How is Aries season treating you so far? Maybe you’ve made progress on a new project or habit. Hopefully, the fire of Aries is helping to push something forward for you.
I always find that a mid-astrological-month reset can be helpful. With two eclipses behind us in March, some of us might still be recovering from whatever chaos or endings they stirred up. Or maybe exciting new opportunities have already arrived—or are just around the corner. Either way, the second half of Aries season calls for a recipe that brings people together and celebrates Spring.
Unlike the “quickles” recipe I shared at the start of Aries season, this one encourages a slower pace. Before we continue charging ahead with Aries’ fiery energy propelling us forward, it’s worth taking a moment to pause, create something beautiful, and share it with loved ones. And that’s where strawberry pavlova comes in.
The strawberry fruit symbolizes collaboration and agreement, which can help balance out the headstrong Aries.

I love this dessert because it’s beautiful, always gets an impressive reaction, and is surprisingly simple. There’s plenty of debate about the ideal baking temperature for a pavlova—one that holds its shape without browning too much. After some trial and error, I found what works best for me in this recipe, adapted from Nigella Lawson.
Ingredients
For the meringue
- 4 egg whites
- Pinch of salt
- 3/4 cups of caster sugar
- 2 tsp of corn starch
- A few drops of vanilla extract
For the whipped cream* (I honestly think you can use your favorite store-bought whipped cream, but my suggestion below is if you want to make your own)
- 1 cup of heavy cream
- 1 tbsp of lemon zest
For the fruit topping
- 3 – 4 farmers’ market baskets of strawberries (at least a 1/2 lb)
- 1 cup of raspberries or blueberries
- 1/2 tsp of vanilla extract
- 2 tsp of balsamic vinegar
- 2 tsp of caster sugar
Instructions
- Turn the oven on to 350 degrees Fahrenheit
- Line a baking sheet with parchment paper. Take an 8 or 9-inch round cake pan and draw a circle on the parchment paper. Then, flip the parchment paper over so that you aren’t putting your meringue on the ink.

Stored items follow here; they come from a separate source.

r2SCAN+rVV10 run on C24H20O10S2 (space group No. 2) finished: mh* along a = 13 mₑ
DFT-r2SCAN run on titanite (calcium titanosilicate) (space group No. 15) finished: K/G = 1.81, longitudinal sound velocity vL = 8.19 km s⁻¹, vt = 4.62 km s⁻¹, average speed of sound = 5.14 km s⁻¹, Debye temperature = 678 K, minimum lattice thermal conductivity = 1.9 W/m·K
Computed values

DFT (r2SCAN) run on tetragonal YNi2GeP [I4mm], on the lattice of YRu2GeP finished: ρ × λ parallel to the c axis = 9.905 10⁻¹⁶ Ω m²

First-principles data

Formula	Space group	Case	Theory	Remark	Result
Bi2YInO6	Pc	-1.2% biaxial strain in the (001) plane	r2SCAN meta-GGA	-	unit-cell parameter a 5.633 Å; unit-cell parameter b 6.015 Å; unit-cell parameter c 10.25 Å; D_calc 8.128 g/cc; average nearest-neighbor distance ⟨dNN⟩ 2.179 Å; shortest In–neighbor distance in the first coordination shell 2.140 Å
GaBN2	P3m1	-1% biaxial strain in the (0001) plane	HSE06 hybrid DFT	-	computed direct gap Eg,dir 4.708 eV; harmonic mean of the directional hole effective masses 0.699 m0
AlNi2Cu5	C2/m	-	DFT (PBEsol)	-	cell volume per atom 11.3 Å3/atom
Mo2NbW5	Cmmm	-	DFT (PBEsol)	-	density of states within about 0.4 eV of the Fermi energy 0.483 states/eV per atom; Hill-averaged shear modulus GH 144.6 GPa; VRH-averaged elastic modulus E 372.9 GPa; VRH Poisson's ratio 0.289; vL (polycrystal) 5.552 km/s; aggregate shear-wave velocity VS 3.023 km/s
V4Co5P5	I-4	-	DFT (PBEsol)	-	electron band mass 0.86 m0
TiFe5	F-43m	-	HSE06 hybrid DFT	doubtful: it includes the strain energy of another functional's geometry	formation energy per atom -0.09 eV per atom
CdZr3C2	P63/mmc	-	DFT (PBEsol)	-	formation energy per atom -0.74 eV per atom
ZnInPTe	R3m	-	PET-OMAD-S (machine-learned potential)	-	bulk modulus B 56 GPa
- PdPt₂Ge₄ in P2/m, monoclinic: MACE-MPA-0 (machine-learned potential) mean atomic volume 17.9 Å³ per atom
r2SCAN+D4 gives GeI2 (space group R-3m) an average volume per atom of 36.5 Å³/atom. In experiments on GeI2 (P-6m2), the volume is 32.94 Å³/atom (diffraction).
DFT (r2SCAN) gives ordered LiEuSb0.5As0.5 (space group P21/m) an average volume per atom of 23.9 Å³/atom.
hybrid DFT (HSE06) predicts that K2LiScF6 (space group R-3m) has a magnetic moment of 0.00 Bohr magnetons per atom.
DFT (r2SCAN) predicts that Li3Al2CrO6 (space group C2/m) has a calculated bandgap of 3.69 eV.
r2SCAN+rVV10 gives PrBi2O4Br (space group P4/mmm) a mass per unit volume of 8.09 g/cm3 and a decomposition energy (negative if stable) of -75 meV/atom.
DFT (r2SCAN) predicts that LiCaPaF8 (space group I-4) has an average volume per atom of 13.7 Å³/atom.
DFT-PBE gives VBeAl2 (space group P4/nmm) a ΔH_f of -0.13 eV atom⁻¹.
r2SCAN+U gives monoclinic NaNiO2 a ΔH_f of -1.34 eV atom⁻¹.
r2SCAN+U gives Eu2CrTaO6 (space group Pn-3) an average volume per atom of 12.2 Å³/atom.
DFT (r2SCAN) gives Ta3Re3SiB2 (space group P-62m) a magnetic moment of 0.00 Bohr magnetons per atom.
r2SCAN+rVV10 gives Cs2TlRhF6 (space group Fm-3m) a magnetic moment of 0.00 Bohr magnetons per atom.
DFT (r2SCAN) predicts that La3Os2O10 (space group C2/m) has a mass per unit volume of 8.04 g/cm3, a decomposition energy (negative if stable) of -32 meV/atom and a cohesive energy of 6.30 eV atom⁻¹.
r2SCAN+rVV10 gives LiMgNi3Ga (space group P63mc) (spin polarization neglected) a ΔH_f of -0.23 eV atom⁻¹.
DFT (r2SCAN) gives KPt4P (space group P-1) (spin polarization neglected) an average volume per atom of 25.6 Å³/atom.
DFT (r2SCAN) predicts that LiFeAs (space group P-62m) has a decomposition energy (negative if stable) of 90 meV/atom and a DOS at the Fermi level of 0.32 per eV per atom.
hybrid DFT (HSE06) gives K2PdClF3 (space group P1) a calculated E_g^dir of 3.86 eV.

- In an electric mixer, add the 4 egg whites and a pinch of salt. Start whipped on low and gradually shift the speed to medium, then medium high. Wait until the mixture starts looking firm and shiny, then add the 3/4 cup of caster oil, 1 tbsp at a time, until well combined. Keep beating until the meringue is firm. You can do the GBBS trick of putting the bowl over your head to make sure it sticks in the bowl and is ready.
- Reduce your oven temperature to 250 degrees Fahrenheit.
- Pile your meringue onto the parchment paper on the baking sheet, following the shape of the circle you drew. Use a spatula to form the meringue into a disc-like shape.
- Bake at 250 degrees for about 1 hour and 25 minutes.
- While the meringue is baking, switch over to fruit duty.
- Hull the strawberries, slice them into quarters, and put them in a large bowl. Add the washed raspberries or blueberries, if using.
- Add vanilla extract, balsamic vinegar, and caster sugar to the fruit mixture and toss to combine. Cover with plastic and set aside at room temperature.
- If you’re making your own whipped cream, now would be the time to put that stand mixer to work and whip a cup of heavy cream on high until it is thick and can hold peaks. Add lemon zest to the whipped cream.
- When the meringue is done baking, let it cool gently. First open the oven door and allow it to cool like that for 10 minutes. Then take it out and place it on the serving vessel and allow to cool completely for about 15 minutes.
- When ready to serve, top the meringue with the whipped cream, and then the berries. The nice part is it doesn’t have to be perfectly placed. It looks good when some of the berries fall off the side.
Since this dessert is on the sweeter side, it’s best shared with loved ones—though I won’t judge if you end up having two or three slices yourself (speaking from experience). It’s a lovely way to celebrate spring.